Task objective ->
Which five steps make up the "Technical Flow" in the PDF OCR Engine page? Give only their names, in order.

Exercise passage ->
----------

Skip to content

Convert image-only PDFs to searchable PDFs with OCR - Next.js 16 + Tesseract.js

Notifications You must be signed in to change notification settings

ajjucoder/pdf-ocr-engine

Repository files navigation

PDF OCR Engine

Convert image-only PDFs (scanned documents) to searchable PDFs with selectable text using OCR.

Features

  • Local Processing - All OCR happens server-side with Tesseract.js (no external APIs needed)
  • Preserves Layout - Original images retained, invisible text layer added on top
  • High Accuracy - Word-level bounding boxes ensure precise text positioning
  • Modern Stack - Next.js 16, React 19, TypeScript, Tailwind CSS, shadcn/ui
  • Modular Design - Core OCR engine can be used independently of the web app

How It Works

┌─────────────────┐     ┌─────────────────┐     ┌─────────────────┐
│  1. UPLOAD      │     │  2. OCR         │     │  3. DOWNLOAD    │
│  Scanned PDF    │ ──► │  Extract text   │ ──► │  Searchable PDF │
│  (images only)  │     │  + positions    │     │  (text layer)   │
└─────────────────┘     └─────────────────┘     └─────────────────┘

Technical Flow

  1. PDF to Images - Each page rendered as PNG at 1.5x scale using pdf-to-img
  2. OCR Processing - Tesseract.js extracts text with word-level bounding boxes
  3. Coordinate Mapping - Image coordinates transformed to PDF coordinate system
  4. Text Layer - Invisible text placed exactly over visible content using pdf-lib
  5. Output - Original PDF preserved with searchable text layer embedded

Getting Started

Prerequisites

  • Node.js 20+ (required for Next.js 16)

----------

Records supplied ->
Formula & Theory & Remark & Result \\
\hline
VTc (100) (Pm-3m)/YP (100) (Fm-3m) interface & r2SCAN+rVV10 & - & work of separation W$_{sep}$ 2.81 J m⁻²; shortest interatomic distance across the interface 2.41 angstrom; work function difference (film minus the substrate) -0.0411 eV \\
PtCoO$_{2}$ (0001) (R-3m)/Y$_{2}$Si$_{2}$O$_{7}$ (010) (C2/m) interface & r2SCAN+rVV10 & - & shortest interatomic distance across the interface 2.08 angstrom; interface dipole 2.60 eV \\
ScPt (110) (Pm-3m)/LaGa$_{2}$ (0001) (P6/mmm) interface & r2SCAN+rVV10 & - & work of separation W$_{sep}$ 2.46 J m⁻²; shortest interatomic distance across the interface 2.51 angstrom; work function difference (film minus the substrate) -0.649 eV \\
ZrSe2 on InSe & r2SCAN+rVV10 with HSE06 band edges & this method failed a lab check: barrier for holes & band offset VBM(bottom layer) − VBM(top layer) -0.487 eV \\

Task: estimate the DFT (r2SCAN) result for the (100) surface of Mg2Si (P4/nmm) (4.1 Å film).
Answer: electronic DOS in a window of about ±0.2 eV centered on the Fermi energy 0.092 states/eV per atom

Q: What does HSE03 give for TiTaB<sub>3</sub> (No. 63)?
A: The electronic DOS in a window of about ±0.2 eV centered on the Fermi energy is 0.136 states/eV per atom.

Task: estimate the DFT (PBEsol) result for the (110) facet of CsCl-type VRu (12.6 Å thin film).
Answer: electronic DOS in a window of about ±0.2 eV centered on the Fermi energy 1.326 states/eV per atom

Task: estimate the vdW-DF-cx result for Mg<sub>3</sub>La<sub>3</sub>Ir<sub>2</sub>Au (No. 189).
Answer: electronic DOS in a window of about ±0.2 eV centered on the Fermi energy 0.699 states/eV per atom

DFT results

HSE06 on r2SCAN geometries run on a-InGaZnO4 cooled at a rate of 3 × 10¹² K/s, O atom (bonded to 2 In and 2 Zn; 3.31 Å from the defect) at interstitial H (charge -1; as H on metal; nearest metals Ga at 1.6 Å, In at 2.1 Å, Zn at 2.6 Å, Zn at 3.2 Å and Zn at 3.3 Å) (remark: such values missed their lab check; a learned potential made the glass; usually not the lowest form at this charge; includes a lasting rearrangement of the glass) finished: electric quadrupole coupling constant C_Q of the O-17 nucleus = 3.23 MHz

At the DFT (r2SCAN) level, Tl₂BaTe₂O₈ [#166] shows a total magnetic moment per atom of 0.00 μB/atom.
According to DFT (r2SCAN), GeIr₂O₆ [#136] has a maximum local moment m_max of 0.19 Bohr magnetons, a net magnetization of 0.00 T and a ferromagnetic stabilization energy relative to the lowest competing magnetic order of -9 meV per magnetic atom.
According to DFT (r2SCAN), Mn3SiB [Pm-3m] has a ρ of 5.26 g cm⁻³, an atomisation energy per atom of 4.14 eV per atom and a total DOS at the Fermi energy of 0.481 per eV per atom.
According to r2SCAN+U+rVV10, CoAl₃O₄F₄ [#25] has a bulk modulus K of 84 GPa.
At the DFT (r2SCAN) level, an O atom (bonded to 1 In, 1 Ga and 1 Zn; 2.82 Å from the defect) at an O vacancy holding one H (charge -1; as H on metal; the missing O was bonded to 2 Ga and 1 Zn; nearest metals Ga at 1.8 Å, Ga at 1.9 Å, Zn at 2.4 Å, Zn at 3.1 Å and Zn at 3.3 Å) in low-density amorphous structure of InGaZnO4 at 5.24 grams per cubic centimetre (remark: not checked against measurements; a learned potential made the glass; metals trap two of the electrons, and in HSE06 such forms are almost never as stable as charge +1; without the cell's charged background, about 0.2 eV higher per unit of positive charge; with the core hole its sign may differ) shows an initial-state O 1s binding energy relative to the average for oxygen in the defect-free film of -0.14 eV and an initial-state O 1s core-level shift (CLS) from the same atom's binding energy in the pristine structure of 0.28 eV.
Calculated properties

Crystal, Space group, System, Theory, Remark, Result, experiment
austenite (Fe), -, "(110) facet, Fe termination above Fe", r2SCAN, -, local magnetic moment of the topmost Fe atoms 3.13 μ_B, -
rock-salt MgS, -, "vacancy-mediated Mg self-diffusion, q = -2", HSE06, not checked against measurements, 1NN hop barrier (d = 3.68 Å) 1.15 eV, -
(001) orthorhombic BiCrO₃ surface, -, "2 O termination above O, from the bulk band edges", HSE06, -, IP 5.14 eV, -
La₂SnS₅, Pbam, "V_La center, in the growth that favours it most", r²SCAN with HSE06 band edges, -, formation energy at the VBM for charge state +1 1.24 eV; formation energy at the VBM for charge state -1 1.73 eV; formation energy at the VBM for charge state -2 2.92 eV; formation energy at the VBM for charge state -3 3.20 eV, -
MgTi₂O₂(PO₄)₂, P2₁/c, "Oᵢ center, in the growth that favours it most", r²SCAN with HSE06 band edges, -, formation energy ΔEf with the Fermi level at the center of the bandgap 2.64 eV, -
hexagonal YGaO3, P63cm, "(11-20) surface, ending in O over Ga3O5, from the bulk band edges", HSE06, -, IP 7.13 eV, -
(110) rock-salt NaCl surface, Fm-3m, "NaCl termination above NaCl, from the bulk band edges", HSE06, -, CBM depth below vacuum 1.07 eV, "NaCl (rock salt, Fm-3m): electron affinity = 0.5 eV (single crystal, from lowering of Na work function at Na colloids in NaCl, photoconductivity versus photoemission threshold)"
Ge₃As₂Se₆, R-3m, V_As center, HSE06, -, acceptor ionization energy (0/-) 0.00 eV; (0/-) CTL below the CBM 0.57 eV; (-/2-) CTL above the VBM 0.00 eV; (-/2-) CTL below the CBM 0.57 eV; (2-/3-) CTL above the VBM 0.00 eV; (2-/3-) CTL below the CBM 0.57 eV, -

First-principles data

compound	space group	case	method	remark	result
α-aluminum trifluoride	R-3c, No. 167	Sb atom occupying an Al lattice site (SbAl)	HSE06	a further charge may be stable	highest stable charge 2 e
zinc-blende InSb	F-43m	F on Sb's site	r2SCAN+rVV10 with HSE06 band edges	a charge may not be stable; a further charge may be stable; this method missed its lab check	highest stable charge 2 e; lowest stable charge 0.00 e
hafnium dioxide	Pca21, No. 29	As interstitial (As_i)	DD-RSH-CAM	a lower state may be missing; this method missed its lab check	highest stable charge 5 e
indium gallium zinc oxide	R3m, No. 160	Ar interstitial (Ar_i)	HSE06	the carriers may be the host's own; a lower state may be missing; this method missed its lab check	highest stable charge 2 e; lowest stable charge 0.00 e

Computed values

The (001) facet of B1 HfN (film 9.0 angstroms in thickness) was studied in DFT-r2SCAN (remark: doubtful: it includes the strain energy of another functional's geometry), where its surface energy equals 1.72 J/m2.

Within MACE-MPA-0 (machine-learned potential), the (100) facet of cubic GeTe (#225) (film 6.0 angstroms in thickness) (remark: doubtful: the cells may differ in a second way, such as a distortion that only some of them made, so their differences needn't come from the stated change) is found to have a surface energy of 0.10 J/m2.

The (100) surface of ε-Cu3Sn (Pmmn) (8.5 Å film) was studied in DFT-PBE (remark: doubtful: it includes the strain energy of another functional's geometry), where its surface energy equals 0.76 J/m2.

Within PET-OMAD-S (machine-learned potential), the (101) facet of InTe (#140) (film 8.1 angstroms in thickness) is found to have a surface energy of 0.42 J/m2.

The (11-20) surface of In3PAsSb (P3m1) (6.5 Å film) was studied in DFT-PBE (remark: doubtful: it includes the strain energy of another functional's geometry), where its surface energy equals 0.44 J/m2.

Within MACE-MPA-0 (machine-learned potential), the (11-20) surface of NaNbO3 (R3c) (10.8 Å film) is found to have a surface energy of 0.82 J/m2.

Within DFT (LDA), the (010) surface of Al2AsN (Cm) (7.1 Å film) (remark: doubtful: it includes the strain energy of another functional's geometry) is found to have a surface energy of 0.63 J/m2.

The (11-20) surface of ScCuS2 (P3m1) (5.6 Å film) was studied in MACE-MPA-0 (machine-learned potential), where its surface energy equals 0.65 J/m2.

The (100) surface of WMoSi4 (C2/m) (15.6 Å film) was studied in DFT-PBE (remark: doubtful: it includes the strain energy of another functional's geometry), where its surface energy equals 2.48 J/m2.

The (100) surface of ZrVSi (P4/nmm) (11.1 Å film) was studied in PET-OMat-S (machine-learned potential), where its surface energy equals 2.37 J/m2.

The (11$\bar{2}$0) facet of C$_5$Ge (#156) (film 4.1 angstroms in thickness) was studied in SCAN (remark: doubtful: it includes the strain energy of another functional's geometry), where its surface energy equals 1.45 J/m2.

Within DFT (LDA), the (001) facet of AsBeLi (#129) (film 12.1 angstroms in thickness) is found to have a surface energy of 0.42 J/m2.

Simulation summary

compound, symmetry, theory, result
W2NbS3Te3, #8, r²SCAN+D3(BJ), avg. distance from Te to its 3 NNs 2.751 Å
As2Te2S, #12, r²SCAN+D3(BJ), avg. distance from Te to its 3 NNs 2.809 Å; avg. distance from S to its 3 NNs 2.552 Å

First-principles data

tetragonal K2BaGeO4 in No. 82 by PBEsol => bulk modulus 40 GPa
rhombohedral calcium titanium oxide (CaTiO3) in No. 160 by PET-OMat-S (machine-learned potential) => volume 12.0 Å³/atom; vs experimental value: CaTiO3 (Pnma): volume = 11.18 Å³/atom (298 K, diffraction)
trigonal CaMg2AsBi in No. 156 by PET-OMat-S+D3(BJ) (machine-learned potential) => elastic constant C44 33.69 GPa
tetragonal Cr-Ni-Al compound CrNi6Al in No. 123 by PBE => density of states within about 0.2 eV of the Fermi level 1.140 states/eV per atom, spin polarisation near the Fermi level 60.41 %, largest spin moment on one atom 1.698 μB
LiGaAsCl in I212121, -1% biaxial strain in the (010) plane by PET-MAD-S 1.6+D3(BJ) (machine-learned potential) => energy relative to the unstrained cell 0.702 meV/atom, mean in-plane stress, positive in tension -0.523 GPa
monoclinic ordered Ga0.75Al0.25P0.75As0.25 in No. 8, (010) biaxial strain, ε = -1.5% by PBEsol => mean electron effective mass 0.37 m_e
HfTiNbN3 in P-3m1, -3% uniaxial strain along [0001] by PBEsol => volume 10.3 Å³/atom
Co2Ni3Cu2 in R3m, -3% biaxial strain in the (0001) plane, other dimensions held by MACE-MPA-0 (machine-learned potential) => energy relative to the unstrained cell 33.22 meV/atom, mean in-plane stress, positive in tension -17.48 GPa
tetragonal titanium chromium iron antimonide (Ti2Cr2FeSb2) in No. 87 by PBE => largest spin moment on one atom 1.640 μB
ferroelectric LiNbO3 in No. 161, -1.6% [0001] uniaxial strain by PBEsol => calculated smallest direct gap 3.524 eV; vs experimental value: unstrained LiNbO3 (R3c): smallest direct gap = 4.12 eV (optical absorption)
hexagonal strontium chromium nitride (Sr3CrN3) in No. 176 by PBE+rVV10L => density of states within about 0.4 eV of the Fermi level 0.272 states/eV per atom
hexagonal SiO2 in No. 179, +1.5% [0001] uniaxial strain by non-SCC DFTB (tight binding) => volume 17.3 Å³/atom; vs experimental value: unstrained SiO2 (P3121): volume = 12.62 Å³/atom (diffraction)
tetragonal magnesium iron telluride (Mg3FeTe4) in No. 115, (110) biaxial strain, ε = +3.6% by LDA => strain normal to the (110) plane -5.345 %
tetragonal Ag-Al compound AgAl3 in No. 139 by SCAN => density of states within about 0.2 eV of the Fermi level 0.325 states/eV per atom, mean Fermi velocity 13.59 10⁵ m/s
AlB2N3 in Fmm2, at 3 GPa by r2SCAN+rVV10 => longest distance from Al to its first shell of neighbours 1.791 Å, change in volume -6.041 %
Ruddlesden-Popper Sr2ZrO4, (001) biaxial strain, ε = +0.8% by r²SCAN => calculated smallest direct gap 3.821 eV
{"formula": "cubic Li2PdH6", "sg": "Fm-3m", "xc": "PET-OMAD-S (machine-learned potential)", "remark": "without LO-TO splitting", "top optical phonon [cm-1]": 1991}
{"formula": "orthorhombic MgHgBeS3", "sg": "Imm2", "case": "-3% (001) biaxial strain", "xc": "TASK", "theoretical smallest direct gap [eV]": 2.686}
{"formula": "TiW2C2", "sg": "Immm", "xc": "GGA-PBEsol", "remark": "without LO-TO splitting", "top optical phonon [cm-1]": 715}
{"formula": "tetragonal ordered CdS0.25Te0.75", "sg": "I-42m", "xc": "PBEsol+D3", "hole mass (harmonic mean over directions) [m_e]": 0.216}
{"formula": "CdI2-type hafnium disulfide", "case": "pressure: 4 GPa", "xc": "r2SCAN+D3(BJ)", "lowest optical phonon at the zone centre (negative if imaginary) [cm⁻¹]": 172.5, "mean lattice thermal conductivity at 300 K [W/(m K)]": 17.35, "lattice thermal conductivity across the c axis at 300 K [W/(m K)]": 22.43, "lattice thermal conductivity along the c axis at 300 K [W/(m K)]": 7.176, "mean lattice thermal conductivity at 300 K with a single isotope of each element [W/(m K)]": 17.55}
{"formula": "hexagonal ZrPdGe", "sg": "P63mc", "xc": "PET-MAD-S 1.6 (machine-learned potential)", "energy of formation [eV/atom]": -0.9}
{"formula": "AuHg2BSe4", "sg": "I-4", "xc": "TM", "energy of formation [eV/atom]": 0.0}
{"formula": "trigonal ordered Cd0.625Hg0.375S", "sg": "P3m1", "case": "-2% (0001) biaxial strain", "xc": "GGA-PBEsol", "lowest optical phonon at the zone centre (negative if imaginary) [cm⁻¹]": 15.66}
{"formula": "In2Ga3P3S3", "sg": "Pmm2", "xc": "GGA-PBEsol", "remark": "without LO-TO splitting", "top optical phonon [cm-1]": 377}
{"formula": "cubic RhPtGe", "sg": "F-43m", "xc": "PET-OMat-S (machine-learned potential)", "remark": "without LO-TO splitting", "top optical phonon [cm-1]": 235}
{"formula": "trigonal LuHfSbO6", "sg": "P312", "xc": "SevenNet-0+D3(BJ) (machine-learned potential)", "elastic constant C44 [GPa]": 82.24, "Poisson's ratio (Hill average)": 0.295, "longitudinal speed of sound in a polycrystal [km/s]": 5.445, "transverse speed of sound in a polycrystal [km/s]": 2.935, "elastic Debye temperature [K]": 417.3}
{"formula": "orthorhombic YZrIr2Ga", "sg": "F222", "xc": "GGA-PBEsol", "density of states within about 0.4 eV of the Fermi level [states/eV per atom]": 0.678, "highest zone-centre vibration of the computed cell [cm⁻¹]": 267.8}
{"formula": "monoclinic LaHS2", "sg": "P21/m", "xc": "GGA-PBEsol", "lowest optical phonon at the zone centre (negative if imaginary) [cm⁻¹]": -147.9, "mean electronic relative permittivity": 5.788, "long-wavelength refractive index (mean over directions)": 2.406}
{"formula": "hexagonal gallium nitride", "xc": "evGW0@r2SCAN", "theoretical smallest direct gap [eV]": 3.464, "observed": "band gap 3.39 eV (bulk)"}
{"formula": "In5As2Sb3", "sg": "R-3m", "xc": "MVS", "density of states within about 0.2 eV of the Fermi level [states/eV per atom]": 0.433}
{"formula": "B20 RuGe", "sg": "P213", "case": "[111] axis strained uniaxially by +2%", "xc": "r²SCAN", "lowest optical phonon at the zone centre (negative if imaginary) [cm⁻¹]": 116.8}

amorphous InGaZnO4 of low density (4.75 g/cm³), Zn atom (neighbours O at 1.90, 1.94, 1.95 and 2.25 Å; nearest metal Ga at 3.06 Å; 2.4 Å from the defect) at interstitial H (charge +1; as a hydroxyl; nearest metals Zn at 2.4 Å, Zn at 2.4 Å, Ga at 2.7 Å, In at 2.9 Å and Zn at 3.4 Å); LAK on r²SCAN geometries (remark: such values missed their lab check; a learned potential made the glass); quadrupole coupling C_Q of ⁶⁷Zn: 28.4 MHz; field-gradient asymmetry η: 0.40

{"compound": "Rb2K2HClBr2", "space_group": "P2/m", "method": "MS1", "theoretical bandgap [eV]": 4.36}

DFT results

zinc blende boron nitride by LDA -> computed min. direct gap 8.883 eV [observed: BN (hexagonal layered, P63/mmc): smallest direct gap 6.36 eV (film, 300 K, photocurrent excitation spectroscopy)]
delafossite copper indium oxide in R$\bar{3}$m by HSEsol -> computed min. direct gap 2.560 eV
zinc-blende SrO in F-43m by HSE06@PBE -> computed min. direct gap 4.979 eV [observed: SrO (NaCl structure, Fm-3m): smallest direct gap 5.79 eV (2 K, at X)]
ordered Sr$_{0.5}$Ca$_{0.5}$Br$_2$ in P4/nmm, keeping the SrPbBr$_4$ lattice by HSE06@PBE -> computed min. direct gap 4.216 eV
Cd2SSe in P-4m2, +1% uniaxial strain along [100] by HSE06@PBE -> computed min. direct gap 1.486 eV
YScN2 in P3m1 by HSE06 -> computed min. direct gap 1.699 eV
wurtzite lithium chloride, under an applied pressure of 4 GPa by r2SCAN -> computed min. direct gap 7.070 eV [observed: LiCl (NaCl structure, Fm-3m) at ambient pressure: band gap 9.5 eV (approximate value)]
silicon by HSE06 -> computed min. direct gap 3.342 eV [observed: smallest direct gap 3.4 eV (298 K, at Γ)]
orthorhombic zinc silicon nitride, under an applied pressure of 5 GPa by PBE0@PBE -> computed min. direct gap 6.110 eV
SnSSe, two-dimensional (2D) nanosheet by PW91 -> computed min. direct gap 1.396 eV
rock-salt CsBr in Fm-3m by HSE06@PBE -> computed min. direct gap 5.557 eV [observed: CsBr (Pm-3m): band gap 7.3 eV]
2H beta-gallium selenide, under an applied pressure of 0.5 GPa by HSE06@PBE -> computed min. direct gap 1.604 eV [observed: GaSe (P63/mmc) at ambient pressure: smallest direct gap 1.97 eV (powder, diffuse reflectance)]
BaH2GeO4 in I-42d, on the lattice of SrH2GeO4 by r2SCAN -> computed min. direct gap 5.528 eV
rutile germanium dioxide in P4$_2$/mnm, Pnnm starting model by GW (G0W0@PBE) -> computed min. direct gap 3.297 eV [observed: band gap 4.6 eV (rutile)]
Sc2AlIn3N6 in C2/m by GW (G0W0@PBEsol) -> computed min. direct gap 3.105 eV
Hf3N2O3 in Cmcm by PBE0@PBE -> computed min. direct gap 5.544 eV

Simulation summary

Cs2NaLiZn2Se4 [C222]; PET-OMat-S (machine-learned potential); average volume per atom: 28.3 Å^3/atom
C15 Co₂Ta [Fd3̄m]; DFT (LDA); average volume per atom: 11.9 Å^3/atom [expt.: volume 12.59 Å³/atom (diffraction)]
Na2NiZnO4 [P2/m], +1.2% uniaxial strain along [100]; r²SCAN+rVV10; average volume per atom: 10.0 Å^3/atom
CoNi₃Mn₂ intermetallic [P2/m], using the CoNi₃Al₂ cell parameters; hybrid DFT (HSE06); magnetic moment per atom: 2.17 μB per atom
Ga₂Au₂S₃Se [C2]; DFT (LDA); theoretical bandgap energy: 0.71 eV
Cd2SiTe4 [I-42m]; DFT (LDA); ΔHf: -0.20 eV per atom
NbGe (niobium germanide) [P6₃/mmc]; HISS+SOC; theoretical bandgap energy: 0.00 eV
NaGaS₂ (sodium gallium sulfide) [P3̄m1]; WC; conduction-band effective mass: 0.44 m_e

Computed values

Crystal & Space group & System & measured & Theory & Calculated electronic band gap [eV] \\
\hline
tetragonal BaO2 & I4/mmm & - & - & HSE06 & 3.8 \\
Mg5Sc3 & I4/mmm & - & - & r2SCAN & 0.0 \\
sodium tin tribromide & Cmc2$_{1}$, No. 36 & 2D slab, 1 ML & - & LDA & 2.3 \\
NbV4Mn5 & P4/mmm & (101) surface, 8.5 Å film & - & r²SCAN+rVV10 & 0.0 \\
Pd$_{6}$AuSb$_{2}$ & C2/m, No. 12 & (010)-oriented surface, 4.1 Å thin film & - & HSE06 & 0.0 \\
Y3PtIn3Sn2 & - & (10-10) film, about 13 Å thick (on the ordered crystal's own axes), with Si for the outermost Sn & - & HSE12s+SOC & 0.0 \\
orthorhombic silicon diarsenide & - & 2D slab, 1 ML & - & GW (G0W0 from r²SCAN) & 2.6 \\
Y$_{3}$Ga$_{2}$SnGe & Cm, No. 8 & - & - & WC & 0.0 \\
Nb$_{8}$V$_{2}$Mo & C2/m, No. 12 & (110)-oriented surface, 8.7 Å thin film & - & PBEsol & 0.0 \\
IrB2 & Pmmn & (001) surface, 8.0 Å film & - & MS-PBEl & 0.0 \\
CdSn$_{2}$S$_{3}$ & Imm2, No. 44 & 2D slab, 1 ML & - & HSE06 & 1.7 \\
Hf$_{5}$RhSb$_{2}$ & I4/mcm, No. 140 & (101)-oriented surface, 9.8 Å thin film & - & HSE06 & 0.0 \\
Ta$_{3}$Mo$_{2}$Rh & Cmmm, No. 65 & (010)-oriented surface, 6.7 Å thin film & - & vdW-DF-cx & 0.0 \\
La$_{3}$V$_{2}$N$_{6}$ & I4/mmm, No. 139 & - & - & HSEsol & 0.0 \\
MnFeAl$_{2}$ & - & slab model of the (110) surface, thickness ≈ 8 Å & - & BEEF-vdW & 0.0 \\
Sr$_{3}$Au$_{2}$Ga$_{4}$ & C2/m, No. 12 & - & - & PBEsol & 0.0 \\
Ti$_{2}$HgBr$_{4}$ & C2/m, No. 12 & (010)-oriented surface, 3.4 Å thin film & - & HISS & 2.0 \\
SnZnTe$_{2}$ & P6$_{3}$mc, No. 186 & 2D slab, 1 ML & - & HISS & 1.7 \\
Pt$_{5}$AgZn$_{6}$ & Cmmm, No. 65 & (010)-oriented surface, 6.0 Å thin film & - & HSE06 & 0.0 \\
Cu2GeTe3 & Cm & - & - & BEEF-vdW & 0.0 \\
Mg2HgS3 & Fdd2 & (010) surface, 12.1 Å film & - & HSE06 & 3.1 \\
Mg$_{2}$PdBi & P4/mmm, No. 123 & (110)-oriented surface, 7.0 Å thin film & - & LDA & 0.0 \\
SnSiO$_{4}$ & P6$_{3}$mc, No. 186 & - & - & HSE06 & 5.0 \\
La$_{3}$Li$_{3}$Bi$_{4}$ & I$\bar{4}$3d, No. 220 & - & - & PBEsol & 0.4 \\
Au3Sb2 & Pbam & - & - & r²SCAN+SOC & 0.0 \\
KTlO & C2/m, No. 12 & (010)-oriented surface, 7.2 Å thin film & - & PBEsol & 1.4 \\
PdAu$_{4}$Ag$_{3}$ & I4/mmm, No. 139 & (100)-oriented surface, 8.1 Å thin film & - & HSE06 & 0.0 \\
TeSe & P2$_{1}$2$_{1}$2$_{1}$, No. 19 & (010)-oriented surface, 6.6 Å thin film & bulk Se0.5Te0.5 (alloy, P3121): optical gap 0.75 eV (approximate, nominal composition, optical absorption) & HSEsol & 1.0 \\
aluminium & R$\bar{3}$m, No. 166 & (10$\bar{1}$1)-oriented surface, 12.2 Å thin film & bulk Al (Fm-3m): band gap 0 eV (a metal, no gap) & HISS & 0.0 \\
Ir5Pt & Cmmm & (100) surface, 3.8 Å film & - & HSE06 & 0.0 \\
sodium zinc arsenate & I$\bar{4}$, No. 82 & - & - & HSEsol & 4.8 \\
In$_{3}$Al$_{2}$N$_{3}$P$_{2}$ & Cm, No. 8 & (010)-oriented surface, 3.6 Å thin film & - & r2SCAN & 2.2 \\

Computed values

| formula | theory | remark | thermochemical threshold energy at 0 K [eV] |
|---|---|---|---|
| the gas-phase ion-pair formation e⁻ + TiCp → Ti⁺ + Cp⁻ + e⁻ | r²SCAN-D4//ωB97X-D3(BJ) | not checked against measurements; a ground state's spin is unsure | 8.50 |
| electron-impact cracking of TeH(CF₃) gas to TeH⁺ + CF₃ + 2e⁻ | B2GP-PLYP-D3(BJ)//ωB97X-D3(BJ) | not checked against measurements | 11.06 |
| gas-phase ion-pair formation e⁻ + SnEtCl2 → SnEtCl⁺ + Cl⁻ + e⁻ | PBE0-D3(BJ)//ωB97X-D3(BJ) | not checked against measurements | 7.17 |
| gas-phase dissociative ionization e⁻ + ZnEt(OSiH3) → ZnEt + SiH3O⁺ (rearranged) + 2 e⁻ | PBE0-D3(BJ)//ωB97X-D3(BJ) | not checked against measurements | 10.71 |
| the gas-phase ion-pair formation e⁻ + Ti(OMe)3(SMe) → Ti(OMe)3⁺ + SMe⁻ + e⁻ | PBE0-D3(BJ)//ωB97X-D3(BJ) | not checked against measurements | 7.76 |
| electron-induced ion-pair dissociation of gaseous Ru(CO)₃(PH₃) into PH₃⁺ and Ru(CO)₃⁻ | PBE0-D3(BJ)//ωB97X-D3(BJ) | not checked against measurements | 9.53 |
| dissociative ionization of gaseous ZrF₂(OH) into ZrF(OH) + F⁺ + 2 e⁻ by electron impact | B2GP-PLYP-D3(BJ)//ωB97X-D3(BJ) | not checked against measurements; a ground state's spin is unsure | 24.32 |
| dissociative electron capture by gaseous BH₂(AsH₃) to form the BH₂⁻ anion and neutral AsH₃ | r²SCAN-D4//ωB97X-D3(BJ) | not checked against measurements; a ground state's spin is unsure; the neutral has a lower form | 0.73 |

----------

Output below ->
1. PDF to Images
2. OCR Processing
3. Coordinate Mapping
4. Text Layer
5. Output